The last thing you have to do is check that you’re not trying to push non-fast-forwarded references, but that is a bit less common. To get a reference that isn’t a fast-forward, you either have to rebase past a commit you’ve already pushed up or try pushing a different local branch up to the same remote branch.
Because the server will tell you that you can’t push a non-fast-forward anyway, and the hook prevents forced pushes, the only accidental thing you can try to catch is rebasing commits that have already been pushed.

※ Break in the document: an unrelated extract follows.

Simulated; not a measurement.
{"formula": "PtAl3", "space_group": "P2_1/m", "property": "orbital make-up of the electronic states", "method": {"name": "r²SCAN, with Löwdin's projections of the states", "program": "our DFT code", "known_error": "In our tests on 61 crystals, our DFT code and VASP agreed within 0.05 eV on a centre and 1 point on a share nine times in ten, but another choice of orbitals often changes a share by 10 to 60% of itself, and typically moves a centre by 0.1 eV, or by 0.3 for an early metal's d and 0.7 for a metal's p."}, "notes": ["Our DFT code projects the states on free atoms' orbitals, made orthogonal by Löwdin's method, and our own script averages over energy, so counts and shares are approximate.", "A shell's centre is the mean energy of the middle 80% of its filled states, over all its element's atoms, and its marks are the means around their 10% and 90% points. Its count includes its share of the bonds, so a formally empty shell has one too.", "Energies are from the Fermi level, and states are counted down to −12 eV, or −17 for Al 3p. A shell may have gaps between its marks, so its centre is a mean and needn't be a level. Weight in a distant band can pull a mark far out, and the centre too.", "Densities of states are of both spins, and are converged to about 5%, except beside narrow peaks and in dips. Those at the Fermi level are averaged over about 0.1 eV, so beside a steep edge they take in its tail.", "The rest of the states lies in shells that aren't named, such as most elements' outer s, or in no orbital, as between the atoms. Most metals' empty p shells aren't projected on, so their neighbours' counts and shares take in part of that weight.", "These states are calculated without spin–orbit coupling, which would split Pt 5d."], "caution": "The crystal's structure or ground state is in some doubt; see the notes after the results.", "values": {"filled_shells": {"Pt 5d": {"electrons_per_atom": 9.0, "centre_eV": -4.9, "lower_mark_eV": -6.5, "upper_mark_eV": -2.9}, "Al 3p": {"electrons_per_atom": 2.1, "centre_eV": -4.24, "lower_mark_eV": -8.6, "upper_mark_eV": -0.8}}, "states_at_the_fermi_level_per_eV_per_atom": 0.24, "mean_states_per_eV_per_atom_in_ranges_from_the_fermi_level": {"−1.5 to 0 eV": 0.32, "−0.3 to 0 eV": 0.29, "0 to 0.3 eV": 0.22, "0 to 1.5 eV": 0.28}, "shares_at_the_fermi_level_percent": {"Al 3p": 61, "Pt 5d": 12, "the rest": 27}, "states_at_the_fermi_level_per_eV_per_atom_of_its_element": {"Pt 5d": 0.12, "Al 3p": 0.19}}, "structure": {"cell": {"a": 3.795, "b": 7.82, "c": 4.755, "beta": 112.45}, "sites": [["Pt", "2e", 0.2152, 0.25, 0.444], ["Al", "2e", 0.9169, 0.25, 0.8675], ["Al", "4f", 0.3569, 0.5462, 0.7156]], "relaxed_in": "r²SCAN", "starting_structure": "a calculated one from the Alexandria database"}, "ground_state": {"method": "r²SCAN", "program": "our DFT code", "energy_above_hull_meV_per_atom": 57, "magnetic_order": "none"}, "notes_on_the_results": {"notes": ["Within 1.5 eV of the Fermi level the density of states, per eV and atom and averaged over about 0.1 eV, is highest (0.40) at +1.10 eV. Within 1.5 eV of the Fermi level it is lowest (0.17) at +0.55 eV.", "The remaining notes are on the crystal's structure and ground state.", "Another structure of this formula, one built by analogy with a form of NiAl₃, in space group Pnma, lies 22 meV per atom below the crystal."]}, "run_times": {"this_property": ["Our DFT code, r²SCAN single point with density of states (8 atoms, 400 k-points, 2,565-point k-mesh for the density of states): 24 s on 16 vCPUs (AMD EPYC)."]}}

Here is an example pre-rebase script that checks for that. It gets a list of all the commits you’re about to rewrite and checks whether they exist in any of your remote references. If it sees one that is reachable from one of your remote references, it aborts the rebase:
#!/usr/bin/env ruby
base_branch = ARGV[0]
if ARGV[1]
topic_branch = ARGV[1]
else
topic_branch = "HEAD"
end
target_shas = `git rev-list #{base_branch}..#{topic_branch}`.split("\n")
remote_refs = `git branch -r`.split("\n").map { |r| r.strip }
target_shas.each do |sha|
remote_refs.each do |remote_ref|
shas_pushed = `git rev-list ^#{sha}^@ refs/remotes/#{remote_ref}`
if shas_pushed.split(“\n”).include?(sha)
puts "[POLICY] Commit #{sha} has already been pushed to #{remote_ref}"
exit 1
end
end
end
This script uses a syntax that wasn’t covered in the Revision Selection section of Chapter 6. You get a list of commits that have already been pushed up by running this:
git rev-list ^#{sha}^@ refs/remotes/#{remote_ref}
The SHA^@ syntax resolves to all the parents of that commit. You’re looking for any commit that is reachable from the last commit on the remote and that isn’t reachable from any parent of any of the SHAs you’re trying to push up — meaning it’s a fast-forward.
The main drawback to this approach is that it can be very slow and is often unnecessary — if you don’t try to force the push with -f, the server will warn you and not accept the push. However, it’s an interesting exercise and can in theory help you avoid a rebase that you might later have to go back and fix.